If you want to follow along using R, then download all of those CSV files, and type the following:
library(dplyr)
library(ggplot2)
#Read the Well Infrastructure File for the Licensee, and WellID
inf <- read.csv("production/Well Infrastructure.CSV")
#Read the Well Licence file for the Licence Number and the WellID
wells <- read.csv("C:/Users/user/My Documents/production/Well Licence.CSV")
#Take only the columns I need from the wells data frame
lic <- wells[,c(2,3,6,7,8)]
#Take the columns I need from the infrastructure data frame
id_map <- inf[,c(1,12,18,19,21,22,23,28)]
welldata <- left_join(id_map, lic, by =c("LicenceNumber" = "LicenceNumber"))
month <- 01
production <- read.csv(paste("production/Vol_2018-",sprintf("%02d", month), ".CSV",sep =""))
  prod <- subset(production, ActivityID == "PROD")
  prod$Volume <- as.numeric(as.character(prod$Volume))
  prod$FromToID <- as.character(prod$FromToID)
  #Gas
  gasprod <- subset(prod, ProductID == "GAS")
  gasprod <- gasprod[,c(20,24)]
  welldataprod <- left_join(welldata,gasprod, by=c("WellID" = "FromToID"))
  welldataprod$Volume <- as.numeric(as.character(welldataprod$Volume))
  gasops <- welldataprod[which(!is.na(welldataprod$Volume) & !is.na(welldataprod$LicenseeName)),] %>% group_by(LicenseeName) %>% summarise(volume = sum(Volume), number = n()) %>% ungroup()
  gasops$avg <- gasops$volume / gasops$number
  gasops$month <- month
The linked facility ID, is not always present in the well infrastructure file, so we will lose some volumes due to this. Once I have joined all of those tables together, I could then join them to the gas price in the province, and have a look at the price sensitivity for each producer, and each facility.
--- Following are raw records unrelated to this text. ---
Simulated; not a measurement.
{"formula": "Pd6BiSb", "space_group": "P4/mmm", "property": "plasma frequency and Fermi velocity", "method": {"name": "r²SCAN", "program": "The DFT code and BoltzTraP2 26.3.1", "known_error": "In our tests on 28 metals, its plasma frequencies missed the measured ones by 13% in the median and were mostly too high, most of all in the magnets Fe and FeSn, at 1.7 and 2.6 times the measured."}, "notes": ["BoltzTraP2 interpolated the bands from 936 irreducible k-points. The sums over the Fermi surface are at 300 K, without spin–orbit coupling. The plasma frequency is Drude's, unscreened. All electrons are taken to have one mean free path λ, which isn't calculated. Correlations that make electrons heavier are left out."], "structure": {"cell": {"a": 5.764, "c": 4.042}, "sites": [["Pd", "2e", 0, 0.5, 0.5], ["Pd", "4j", 0.2561, 0.2561, 0], ["Bi", "1b", 0, 0, 0.5], ["Sb", "1d", 0.5, 0.5, 0.5]], "relaxed_in": "r²SCAN", "starting_structure": "a calculated one from the Alexandria database"}, "values": {"plasma_frequency_eV": 4.32, "rms_fermi_velocity_1e5_m_per_s": 3.6, "resistivity_times_mean_free_path_1e-16_ohm_m2": 11.3, "lowest_plasma_frequency_eV": 3.99, "highest_plasma_frequency_eV": 4.48, "resistivity_times_mean_free_path_along_best_axis_1e-16_ohm_m2": 10.7, "resistivity_times_mean_free_path_along_worst_axis_1e-16_ohm_m2": 12.7}, "ground_state": {"method": "r²SCAN", "program": "dft", "energy_above_hull_meV_per_atom": 55, "magnetic_order": "none"}, "notes_on_the_results": {"notes": ["The plasma frequency is 4.48 eV in the ab plane and 3.99 along c, with a root mean square of 4.32. On their own k-mesh, these sums have 0.93 states per eV and atom at the Fermi level.", "The resistivity times λ is 10.7 × 10⁻¹⁶ Ω m² in the ab plane and 12.7 along c, with a harmonic mean of 11.3."]}, "run_times": {"this_property": ["r²SCAN single point with band energies, 2 runs (8 atoms, 320 k-points): 26 s (bands at 69 k-points) and 38 s (bands at 150 k-points) on 4 vCPUs (Intel Xeon).", "r²SCAN single point with band energies, 5 runs (8 atoms, 320 k-points): from 8 s (bands at 385 k-points) to 27 s (bands at 936 k-points) on 16 vCPUs, summing to 78 s.", "BoltzTraP2, band interpolation and Boltzmann transport, 4 runs (8 atoms, 4 bands): from 6 s (69 irreducible k-points) to 12 s (936 irreducible k-points) on 4 vCPUs (AMD EPYC), summing to 35 s.", "Together these used 27 vCPU-minutes."]}}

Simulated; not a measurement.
{"formula": "CsGeSbBr6", "space_group": "P312", "property": "refractive index and optical absorption", "method": {"name": "r²SCAN+rVV10 by independent particles, moved to HSE06's gap, without excitons, local fields, phonons or spin–orbit coupling", "program": "dft", "known_error": "In our tests on 54 crystals with direct gaps over 1.2 eV, it missed the refractive index measured below the gap by 3% on average, while Abbe numbers were about a quarter too high, and absorption near the edge was often only half the measured."}, "notes": ["If p, d or f levels of Sb form a band edge, spin–orbit coupling mixes them, which can brighten a weak or forbidden transition, though not one that parity forbids, and can shrink the spread between polarisations.", "The onsets share the error of HSE06's gap. In our tests on 31 oxides and halides of Zn, Cd, Ga, In, Ge, Sn or Sb, HSE06's gap was nearly always narrower than the measured one, by 0.55 eV on average.", "The remaining notes are on the crystal's structure and ground state.", "The gap of a halide in r²SCAN+rVV10 is typically 25 to 35% too narrow, by our tests.", "With spin–orbit coupling a gap in r²SCAN+rVV10 is usually too narrow, so it needn't be nearer the real one than the gap without."], "caution": "Some of these results are doubtful; see the notes after them.", "values": {"refractive_index_at_long_wavelengths": 2.07, "electronic_permittivity": 4.28, "refractive_index_at_589_nm": 2.19, "refractive_index_at_589_nm_by_polarisation": {"across c": 2.2, "along c": 2.16}, "birefringence_at_long_wavelengths": 0.027, "birefringence_at_589_nm": 0.042, "abbe_number": 11, "onset_of_direct_absorption_at_1_per_μm_eV": 3.63, "onset_above_band_gap_eV": 0.16, "onset_of_direct_absorption_at_10_per_μm_eV": 3.76, "direct_absorption_at_589_nm_per_μm": 0, "efficiency_of_an_ideal_solar_cell_0.5_μm_thick_by_direct_absorption_percent": 0.9}, "structure": {"cell": {"a": 7.164, "c": 8.078}, "sites": [["Cs", "1a", 0, 0, 0], ["Ge", "1d", "1/3", "2/3", 0.5], ["Sb", "1f", "2/3", "1/3", 0.5], ["Br", "6l", 0.001, 0.3681, 0.2961]], "relaxed_in": "r²SCAN+rVV10", "starting_structure": "a calculated one from the Alexandria database"}, "ground_state": {"method": "r²SCAN+rVV10", "program": "dft", "energy_above_hull_meV_per_atom": 67, "magnetic_order": "none"}, "notes_on_the_results": {"notes": ["Every transition is moved up by 0.49 eV, which makes the least direct gap 3.53 eV, as in HSE06. The band gap in HSE06 is 3.47 eV, and without phonons nothing is absorbed between the two.", "The transition across r²SCAN+rVV10's least direct gap, at A, is weak: its Kane energy 2|p|²/m is 0.63 eV, as a mean over polarisations (0.00 across c and 1.9 along c). The first transition at that point whose mean Kane energy is 1 eV or more lies 0.42 eV higher.", "Some polarisation reaches 1 per μm at 3.55 eV, and at 3.69 eV all of them do, a spread of 0.15 eV. By axis, it is first reached at 3.69 eV across c and 3.55 eV along c.", "Up to 11 eV, the mean ε₂, smoothed by 0.1 eV, has peaks of 7.2 at 4.2 eV, 8.6 at 4.9 eV, 7.9 at 5.7 eV and 6.4 at 6.5 eV.", "Spin–orbit coupling, which is left out, narrows the least direct gap by 0.14 eV, and may move the onsets by as much."]}, "run_times": {"this_property": ["HSE06 single point with band energies (9 atoms, 48 k-points, bands at 4 k-points): 41 s on 16 vCPUs (Intel Xeon).", "r²SCAN+rVV10 single point with independent-particle optics (9 atoms, 4×4×4 k-mesh, 101 bands, k·p interpolation between the k-points): 78 s on 4 vCPUs (Intel Xeon).", "r²SCAN+rVV10 single point with independent-particle optics (9 atoms, 4×4×4 k-mesh, 1 k-point for the optics, 24 empty bands): 48 s on 4 vCPUs (Intel Xeon).", "Together these used 19 vCPU-minutes."]}}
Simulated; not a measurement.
{"formula": "LiCeP4O12", "space_group": "C2/c", "property": "band gap and magnetic moments under pressure", "method": {"name": "r²SCAN+U (U = 1 eV on Ce), from cells of slightly less and more volume with the shape and atoms relaxed, at 0 K", "program": "dft", "known_error": "In our tests of r²SCAN on nine mostly stiff crystals without moments, the gap's dE/d ln V was on average 1.0 eV from the measured one and its dE/dP 7 meV per GPa, though a soft crystal's error per GPa can be many times that, and those tests say nothing of a magnet's slopes."}, "notes": ["The remaining notes are on the crystal's structure and ground state.", "In our tests on UO₂, CeO₂ and CeF₃, the gap in r²SCAN+U was about 1 to 3 eV too narrow (against the measured gaps in Chen and Kaltsoyannis, J. Phys. Chem. C 126, 11426, 2022; Lukens et al., Chemical Science, 2023; and Itoh et al., Journal of Luminescence, 2009).", "r²SCAN+U can choose the wrong magnetic order, or give one to a crystal that really has none."], "caution": "Some of these results are doubtful; see the notes after them.", "structure": {"cell": {"a": 16.536, "b": 7.1, "c": 9.868, "beta": 126.42}, "sites": [["Li", "4e", 0, 0.1999, 0.25], ["Ce", "4e", 0, 0.6977, 0.25], ["P", "8f", 0.1386, 0.0614, 0.1647], ["P", "8f", 0.1495, 0.3363, 0.5965], ["O", "8f", 0.0653, 0.009, 0.201], ["O", "8f", 0.0752, 0.3953, 0.4175], ["O", "8f", 0.1148, 0.2237, 0.0514], ["O", "8f", 0.1307, 0.3821, 0.7227], ["O", "8f", 0.1615, 0.1129, 0.5906], ["O", "8f", 0.2433, 0.092, 0.3453]], "relaxed_in": "r²SCAN+U (U = 1 eV on Ce)", "starting_structure": "a measured one from the Crystallography Open Database"}, "values": {"gap_slope_with_pressure_meV_per_GPa": 1.9, "gap_slope_with_log_volume_eV": -0.11, "least_direct_gap_slope_with_log_volume_eV": -0.08, "log_moment_slope_with_log_volume": 0.0, "hydrostatic_bulk_modulus_GPa": 54.6}, "ground_state": {"method": "r²SCAN+U", "program": "dft", "energy_above_hull_meV_per_atom": 0, "band_gap_eV": 2.06, "magnetic_order": "ferromagnetic", "kind_of_order_is_decided_in_this_method": false}, "notes_on_the_results": {"notes": ["With 2% less and more volume (steps of 0.02 in ln V), and the shape and atoms relaxed, in the same magnetic order, the pressure changes by +1.14 and −1.05 GPa, which is a bulk modulus of 54.6 GPa. Each 1% of volume changes a by 0.34%, b by 0.33% and c by 0.50%, and the angles too.", "The r²SCAN+U gap changes by +2 meV when squeezed and by −2 meV when stretched, so dE/d ln V is −0.11 eV and dE/dP is 1.9 meV per GPa.", "The least direct gap changes by +2 meV when squeezed and by −2 meV when stretched, so its dE/d ln V is −0.08 eV and its dE/dP is 1.5 meV per GPa.", "The integral of the spin density's size, which is 0.06 μB per atom, changes by 0.00% when squeezed and by 0.00% when stretched, so d ln m/d ln V is 0.00. The net moment doesn't change.", "A slope of under 1 eV in the volume is within the method's error, so even its sign is unsure.", "The remaining notes are on the crystal's structure and ground state.", "The magnetic order is undecided, since the lowest states are too close to rank with confidence."]}, "run_times": {"this_property": ["r²SCAN+U relaxation in a fixed cell, 9 runs (36 atoms, 96 k-points, spin-polarised): from 3.6 min (3 steps) to 10 min (10 steps) on 16 vCPUs (AMD EPYC), summing to 58 min.", "r²SCAN+U single point with band energies, 3 runs (36 atoms, 96 k-points, spin-polarised): from 1.8 min (bands at 50 k-points) to 2.3 min (bands at 51 k-points) on 16 vCPUs (AMD EPYC), summing to 5.9 min.", "Together these used 17 vCPU-hours."]}}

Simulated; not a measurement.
{"formula": "BaCuSF", "space_group": "P4/nmm", "property": "relaxed structure and ground state", "method": {"name": "r²SCAN", "program": "ABINIT 10.8.3", "in_general": "The crystal is relaxed with density functional theory in ABINIT, a plane-wave PAW code, using r²SCAN, a meta-GGA functional, with spin. DFT starts from a learned potential's guess (PET-MAD or PET-OMat) where that lies near the starting structure, and from the starting structure too where the guess goes far. A few collinear magnetic orders are tried wherever a moment survives, and the relaxation keeps the starting symmetry unless such an order lowers it. All this is at 0 K, for perfectly ordered crystals, without zero-point energy, spin–orbit coupling, a Hubbard U or long-range dispersion forces. ABINIT's PAW files are the JTH set, which was made with PBE.", "caveats": ["With this program's PAW files, the formation energies of some oxides, nitrides and fluorides lay 0.04 to 0.07 eV per atom from another program's in tests."]}, "values": {"volume_Å3_per_atom": 19.21, "density_g_per_cm3": 5.44, "formation_energy_eV_per_atom": -2.256, "band_gap_eV": 1.85, "least_direct_gap_eV": 1.85, "magnetic_order": "none"}, "structure": {"origin_choice": 2, "cell": {"a": 4.108, "c": 9.106}, "sites": [["Ba", "2c", 0.25, 0.25, 0.3205], ["Cu", "2a", 0.75, 0.25, 0], ["S", "2c", 0.25, 0.25, 0.8576], ["F", "2b", 0.75, 0.25, 0.5]], "relaxed_in": "r²SCAN", "starting_structure": "a calculated one from the Materials Project", "before_relaxation": {"space_group": "P4/nmm", "origin_choice": 2, "cell": {"a": 4.13, "c": 9.106}, "sites": [["Ba", "2c", 0.25, 0.25, 0.3199], ["Cu", "2a", 0.75, 0.25, 0], ["S", "2c", 0.25, 0.25, 0.8565], ["F", "2b", 0.75, 0.25, 0.5]]}}, "notes_on_the_results": {"notes": ["Relaxed BaCuSF: space group P4/nmm, 8 atoms in the primitive cell, 19.21 Å³ per atom, 5.44 g/cm³", "Neighbours: Ba has 4 F at 2.63 Å and 4 S at 3.33 Å [BaF₄S₄ square antiprism]. Cu has 4 S at 2.43 Å and 4 Cu at 2.90 Å [CuS₄ tetrahedron, angles 107 to 115°]. S has 4 Cu at 2.43 Å and 4 Ba at 3.33 Å. F has 4 Ba at 2.63 Å. The shortest Ba–Cu distance is 3.57 Å.", "Formation energy: −2.256 eV per atom, from bcc Ba (space group Im-3m), fcc Cu (space group Fm-3m), orthorhombic S₈ (space group Fddd) and F₂ molecules.", "Magnetism: no moments survive from a start with parallel spins.", "Band gap (r²SCAN): 1.85 eV, direct, at Γ."]}, "run_times": {"this_calculation": ["ABINIT, r²SCAN single point, 2 runs (8 atoms): 2.3 min (128 k-points) and 2.6 min (32 k-points, spin-polarised, light settings) on 16 vCPUs.", "The learned potential PET-OMat, finite-difference Hessian to precondition DFT's relaxation (8 atoms): 10 s on 4 vCPUs (AMD EPYC).", "ABINIT, r²SCAN relaxation (8 atoms, 32 k-points, 3 steps): 3.8 min on 16 vCPUs (AMD EPYC).", "ABINIT, r²SCAN single point with band energies (8 atoms, 64 k-points, bands at 66 k-points): 2.9 min on 16 vCPUs (AMD EPYC).", "Together these used 3.1 vCPU-hours."]}}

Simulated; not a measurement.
{"formula": "HfTi5Fe6", "space_group": "Cmmm", "property": "plasma frequency and Fermi velocity", "method": {"name": "r²SCAN", "program": "The DFT code and BoltzTraP2 26.3.1", "known_error": "In our tests on 28 metals, its plasma frequencies missed the measured ones by 13% in the median and were mostly too high, most of all in the magnets Fe and FeSn, at 1.7 and 2.6 times the measured."}, "notes": ["The remaining notes are on the crystal's structure and ground state.", "r²SCAN puts the magnetic metals Cr, Fe and Co too low in energy beside many of their compounds, so one that has been made can seem unstable, most of all where that element is among its competing phases."], "caution": "Some of these results are doubtful; see the notes after them.", "values": {"plasma_frequency_eV": null, "rms_fermi_velocity_1e5_m_per_s": null, "resistivity_times_mean_free_path_1e-16_ohm_m2": null}, "structure": {"cell": {"a": 4.202, "b": 12.609, "c": 5.943}, "sites": [["Hf", "2a", 0, 0, 0], ["Ti", "2d", 0, 0, 0.5], ["Ti", "4i", 0, 0.3307, 0], ["Ti", "4j", 0, 0.3331, 0.5], ["Fe", "4l", 0, 0.5, 0.2577], ["Fe", "8n", 0, 0.1694, 0.2537]], "relaxed_in": "r²SCAN", "starting_structure": "a calculated one from the Alexandria database"}, "ground_state": {"method": "r²SCAN", "program": "dft", "energy_above_hull_meV_per_atom": 33, "magnetic_order": "none"}, "notes_on_the_results": {"notes": ["The sums over the Fermi surface are at 300 K, without spin–orbit coupling. The plasma frequency is Drude's, unscreened. All electrons are taken to have one mean free path λ, which isn't calculated. Correlations that make electrons heavier are left out. The figures below failed a check, so they are only a guide, and aren't given as values.", "The plasma frequency is 3.42 eV along a, 3.40 along c and 3.17 along b, with a root mean square of 3.33. The root-mean-square velocity is 5.41 × 10⁵ m/s. On their own k-mesh, these sums have 0.19 states per eV and atom at the Fermi level.", "The resistivity times λ is 23.9 × 10⁻¹⁶ Ω m² along c, 24.0 along a and 28.0 along b, with a harmonic mean of 25.2.", "These figures aren't quite converged: between the two densest k-meshes that were used, the lowest, the middle and the highest plasma frequency differ by 0.11, 0.15 and 0.15 eV, and their root mean square by 4%.", "These figures fail our check of the slopes at some points, where the interpolated ones are about 7% too shallow."]}, "run_times": {"this_property": ["r²SCAN single point with band energies, 25 runs (12 atoms, 320 k-points): from 11 s (bands at 99 k-points) to 51 s (bands at 996 k-points) on 16 vCPUs (AMD EPYC), summing to 12 min.", "BoltzTraP2, band interpolation and Boltzmann transport, 4 runs (12 atoms, 8 bands): from 5 s (99 irreducible k-points) to 13 s (1,530 irreducible k-points) on 4 vCPUs (AMD EPYC), summing to 29 s.", "BoltzTraP2, band interpolation and Boltzmann transport, 2 runs (12 atoms, 8 bands): 73 s (4,048 irreducible k-points) and 11 min (10,958 irreducible k-points) on 32 vCPUs (AMD EPYC).", "Together these used 9.9 vCPU-hours."]}}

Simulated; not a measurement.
{"formula": "Eu2ZnP2", "space_group": "Cmc2_1", "property": "magnetic moments under pressure", "method": {"name": "r²SCAN, from cells of slightly less and more volume with the shape and atoms relaxed, at 0 K", "program": "dft", "known_error": "In our tests of r²SCAN on three strongly magnetic metals, the net moment's fall with pressure was within 12% of the measured one in two of them, but three times too small in YFe₂, and in 29 crystals whose d ln m/d ln V was 1 or more, another meta-GGA found no magnetic order in half, and typically differed by a factor of two in the rest."}, "notes": ["The remaining notes are on the crystal's structure and ground state.", "r²SCAN can make the volume of a compound of divalent Eu 5% too small.", "r²SCAN can choose the wrong magnetic order in a metal."], "caution": "The crystal's structure or ground state is in some doubt; see the notes after the results.", "structure": {"cell": {"a": 4.129, "b": 15.745, "c": 7.221}, "sites": [["Eu", "4a", 0, 0.0354, 0], ["Eu", "4a", 0, 0.2055, 0.3317], ["Zn", "4a", 0, 0.4042, 0.1459], ["P", "4a", 0, 0.1674, 0.7274], ["P", "4a", 0, 0.4384, 0.7977]], "relaxed_in": "r²SCAN", "starting_structure": "a measured one from the Crystallography Open Database"}, "values": {"log_moment_slope_with_log_volume": 0.01, "hydrostatic_bulk_modulus_GPa": 54.3}, "ground_state": {"method": "r²SCAN", "program": "dft", "energy_above_hull_meV_per_atom": 0, "magnetic_order": "ferromagnetic"}, "notes_on_the_results": {"notes": ["With 2% less and more volume (steps of 0.02 in ln V), and the shape and atoms relaxed, in the same magnetic order, the pressure changes by +1.13 and −1.04 GPa, which is a bulk modulus of 54.3 GPa. Each 1% of volume changes a by 0.23%, b by 0.35% and c by 0.42%.", "The integral of the spin density's size, which is 2.86 μB per atom, changes by −0.02% when squeezed and by +0.01% when stretched, so d ln m/d ln V is 0.01. The net moment changes by −0.001 and +0.001 μB per formula unit.", "The remaining notes are on the crystal's structure and ground state.", "r²SCAN puts europium's filled 4f states too high, which often closes a gap, and then makes its magnetic order unreliable. In that functional the crystal's electrons nearly fill whole bands, so the real one may well be a semiconductor."]}, "run_times": {"this_property": ["r²SCAN relaxation in a fixed cell, 8 runs (10 atoms, 384 k-points, spin-polarised): from 52 s (2 steps) to 1.7 min (4 steps) on 16 vCPUs (AMD EPYC), summing to 9.9 min."]}}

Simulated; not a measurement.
{"formula": "Sr6Sb2AsP", "space_group": "P2_1/c", "property": "band gap", "method": {"name": "HSE06, without phonons or spin–orbit coupling, but for the values that name the coupling", "program": "dft", "known_error": "In our tests on 150 semiconductors to which it gave 1 to 4 eV, HSE06 missed the measured gap by 0.3 eV on average, and was up to about 1 eV too narrow in ionic ones."}, "notes": ["The change that spin–orbit coupling makes to the gap is from HSE06 made self-consistent with it.", "In our tests on 16 gaps under 4 eV, HSE06 with the coupling was 0.2 eV narrower than measured on average, and it can be 1 eV narrower in an ionic crystal."], "structure": {"cell": {"a": 7.85, "b": 8.362, "c": 13.678, "beta": 125}, "sites": [["Sr", "4e", 0.1308, 0.1908, 0.4391], ["Sr", "4e", 0.2513, 0.6953, 0.4381], ["Sr", "4e", 0.3758, 0.0548, 0.2524], ["Sb", "4e", 0.227, 0.074, 0.7498], ["As", "2a", 0, 0, 0], ["P", "2d", 0.5, 0, 0.5]], "relaxed_in": "r²SCAN+rVV10", "starting_structure": "a calculated one from the Alexandria database"}, "values": {"band_gap_eV": 1.55, "gap_type": "direct", "valence_top_at": "Γ", "conduction_bottom_at": "Γ", "least_direct_gap_eV": 1.55, "band_gap_with_spin_orbit_eV": 1.47, "least_direct_gap_with_spin_orbit_eV": 1.47}, "ground_state": {"method": "r²SCAN+rVV10", "program": "dft", "energy_above_hull_meV_per_atom": 10, "band_gap_eV": 1.36, "band_gap_with_spin_orbit_eV": 1.3, "magnetic_order": "none"}, "run_times": {"this_property": ["HSE06 single point with band energies (20 atoms, 18 k-points, bands at 7 k-points): 36 s on 32 vCPUs (AMD EPYC).", "HSE06 single point (20 atoms, 6 k-points): 20 s on 16 vCPUs (AMD EPYC).", "HSE06+SOC single point (20 atoms, 6 k-points): 73 s on 32 vCPUs (AMD EPYC).", "Together these used 63 vCPU-minutes."]}}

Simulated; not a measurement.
{"formula": "MgNi2Cl6", "space_group": "C2/m", "property": "magnetic ground state among collinear orders", "method": {"name": "r²SCAN+U+rVV10 (U = 2.4 eV on Ni)", "program": "dft", "known_error": "On oxides and halides with a U in our tests, it told rightly whether a magnet has a net moment or is an antiferromagnet in 158 of 184, missed measured ordered moments by 0.3 μB on average, and gave an order to 10 of 11 that really have none. Its competing phases and elements may have used any of our builds. Put on one zero, their energies agreed within 0.13 meV per atom in nine of ten, but about one magnetic run in fifty ended in another state."}, "notes": ["The moments are spins alone, and a site's is that within a sphere whose radius is about 0.4 of its atom's shortest bond.", "A label such as Cl1 counts that element's sites, in the structure's order.", "In our tests on five chlorides and bromides, the gap in r²SCAN with a U was up to 1.5 eV too narrow."], "caution": "Some of these results are doubtful; see the notes after them.", "values": {"magnetic_order": "antiferromagnetic", "kind_of_order_is_decided_in_this_method": true, "net_moment_μB_per_formula_unit": 0.0, "site_moments_μB": {"Ni": [1.67, -1.67], "Cl1": [0.09, -0.09], "Cl2": [0.13, -0.13], "Cl3": [0.04, -0.04]}, "list_of_orders": [{"order": "the ground state's order (spins opposed in none of the Ni–Ni pairs at 3.48 Å, all at 5.78 Å and all at 6.12 Å)", "energy_meV_per_magnetic_atom": -1.5}, {"order": "spins opposed in none of the Ni–Ni pairs at 3.48 Å, none at 5.78 Å and all at 6.12 Å", "energy_meV_per_magnetic_atom": -1.2}, {"order": "spins opposed in none of the Ni–Ni pairs at 3.48 Å, all at 5.78 Å and none at 6.12 Å", "energy_meV_per_magnetic_atom": -1.0}, {"order": "parallel spins", "energy_meV_per_magnetic_atom": 0}, {"order": "spins opposed in all of the Ni–Ni pairs at 3.48 Å, none at 5.78 Å and all at 6.12 Å", "energy_meV_per_magnetic_atom": 5.7}]}, "structure": {"cell": {"a": 13.072, "b": 3.516, "c": 8.408, "beta": 105.88}, "sites": [["Mg", "2a", 0, 0, 0], ["Ni", "4i", 0.3325, 0, 0.6643], ["Cl", "4i", 0.0366, 0, 0.3065], ["Cl", "4i", 0.2983, 0, 0.3688], ["Cl", "4i", 0.3624, 0, 0.9609]], "relaxed_in": "r²SCAN+U+rVV10 (U = 2.4 eV on Ni)", "starting_structure": "a calculated one from the Alexandria database"}, "ground_state": {"method": "r²SCAN+U+rVV10", "program": "dft", "energy_above_hull_meV_per_atom": 6}, "notes_on_the_results": {"notes": ["By their coarse meshes of k-points, the list's energies can be several meV off.", "Spins are parallel out to 3.52 Å, and opposed in all of the Ni–Ni pairs at 5.78 Å and in none at 6.07 Å. The spins form (100) layers 2.1 to 4.2 Å apart, two up and two down.", "This is the lowest state found from 18 collinear starts. The list's distances and energies, per Ni, are from rougher runs with fewer k-points, on the structure relaxed from parallel spins. With the full k-points, and relaxed only where that promised a gain, this state lies 1.5 meV per Ni below parallel spins. Relaxing this order promised next to no gain, so its structure is the one to which the parallel start relaxed. The list leaves out further states, from +6.6 up."]}}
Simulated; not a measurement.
{"formula": "VRuRh", "space_group": "P6_3/mmc", "property": "plasma frequency and Fermi velocity", "method": {"name": "r²SCAN", "program": "The DFT code and BoltzTraP2 26.3.1", "known_error": "In our tests on 28 metals, its plasma frequencies missed the measured ones by 13% in the median and were mostly too high, most of all in the magnets Fe and FeSn, at 1.7 and 2.6 times the measured."}, "notes": ["The sums over the Fermi surface are at 300 K, without spin–orbit coupling. The plasma frequency is Drude's, unscreened. All electrons are taken to have one mean free path λ, which isn't calculated. Correlations that make electrons heavier are left out."], "caution": "Some of these results are doubtful; see the notes after them.", "values": {"plasma_frequency_eV": 4.03, "rms_fermi_velocity_1e5_m_per_s": 3.63, "resistivity_times_mean_free_path_1e-16_ohm_m2": 13.8, "lowest_plasma_frequency_eV": 3.67, "highest_plasma_frequency_eV": 4.66, "resistivity_times_mean_free_path_along_best_axis_1e-16_ohm_m2": 11.2, "resistivity_times_mean_free_path_along_worst_axis_1e-16_ohm_m2": 15.7}, "structure": {"cell": {"a": 4.197, "c": 5.294}, "sites": [["V", "2c", "1/3", "2/3", 0.25], ["Ru", "2a", 0, 0, 0], ["Rh", "2d", "1/3", "2/3", 0.75]], "relaxed_in": "r²SCAN", "starting_structure": "a calculated one from the Alexandria database"}, "ground_state": {"method": "r²SCAN", "program": "dft", "energy_above_hull_meV_per_atom": 37, "magnetic_order": "none"}, "notes_on_the_results": {"notes": ["The plasma frequency is 3.67 eV in the ab plane and 4.66 along c, with a root mean square of 4.03. On their own k-mesh, these sums have 0.64 states per eV and atom at the Fermi level.", "The resistivity times λ is 15.7 × 10⁻¹⁶ Ω m² in the ab plane and 11.2 along c, with a harmonic mean of 13.8.", "A check of the slopes at some points suggests that the interpolation makes the plasma frequency about 4% too low."]}, "run_times": {"this_property": ["r²SCAN single point with band energies, 7 runs (6 atoms, 800 k-points): from 13 s (bands at 210 k-points) to 43 s (bands at 320 k-points) on 4 vCPUs (Intel Xeon), summing to 3.0 min.", "r²SCAN single point with band energies, 10 runs (6 atoms, 800 k-points): from 7 s to 24 s (both of those: bands at 1,573 k-points) on 16 vCPUs, summing to 2.2 min.", "BoltzTraP2, band interpolation and Boltzmann transport, 4 runs (6 atoms, 5 bands): from 7 s (80 irreducible k-points) to 26 s (1,248 irreducible k-points) on 4 vCPUs (AMD EPYC), summing to 49 s.", "BoltzTraP2, band interpolation and Boltzmann transport, 2 runs (6 atoms, 5 bands): 73 s (3,312 irreducible k-points) and 11 min (9,438 irreducible k-points) on 32 vCPUs (AMD EPYC).", "Together these used 7.5 vCPU-hours."]}}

I would expect the volume produced to be a function of the square root of the price, or volume squared is proportional to the price. I tried price being directly proportional, and price being proportional to the square root of volume, and found the lowest residual error with the first (volume squared proportional to price). To find out what it actually looks like, we will need to read in at least a years worth of data, so I will just make a for loop to rbind the monthly data into one big dataframe.
#Initialise the final data frame
finalgas <- gasops[1,]
for (month in 1:12) {
  #Add for loop for each month here
  production <- read.csv(paste("production/Vol_2018-",sprintf("%02d", month), ".CSV",sep =""))
  prod <- subset(production, ActivityID == "PROD")
  prod$Volume <- as.numeric(as.character(prod$Volume))
  prod$FromToID <- as.character(prod$FromToID)
  #Gas
  gasprod <- subset(prod, ProductID == "GAS")
  gasprod <- gasprod[,c(20,24)]
  welldataprod <- left_join(welldata,gasprod, by=c("WellID" = "FromToID"))
  welldataprod$Volume <- as.numeric(as.character(welldataprod$Volume))
  gasops <- welldataprod[which(!is.na(welldataprod$Volume) & !is.na(welldataprod$LicenseeName)),] %>% group_by(LicenseeName) %>% summarise(volume = sum(Volume), number = n()) %>% ungroup()
  gasops$avg <- gasops$volume / gasops$number
  gasops$month <- month
  finalgas <- rbind(finalgas, gasops)
}
Then get the price and join it.
finalgas <- left_join(finalgas, price[which(price$year == 18),], by=c("month" = "month"))
Then loop through all the companies, and create a linear regression (y=mx+b), for all of the price/volume relationships.
#Find the price sensitivity for each company
for (company in unique(finalgas$LicenseeName)) {
  model <- lm(amp ~ (volume * volume), finalgas[which(finalgas$LicenseeName == company),])
  finalgas[which(finalgas$LicenseeName == company),]$sensitivity <- coef(model)[2]
  finalgas[which(finalgas$LicenseeName == company),]$intercept <- coef(model)[1]
  }
We can just check that overall the model makes sense. Summarise the finalgas dataframe by month, and plot the price vs volume.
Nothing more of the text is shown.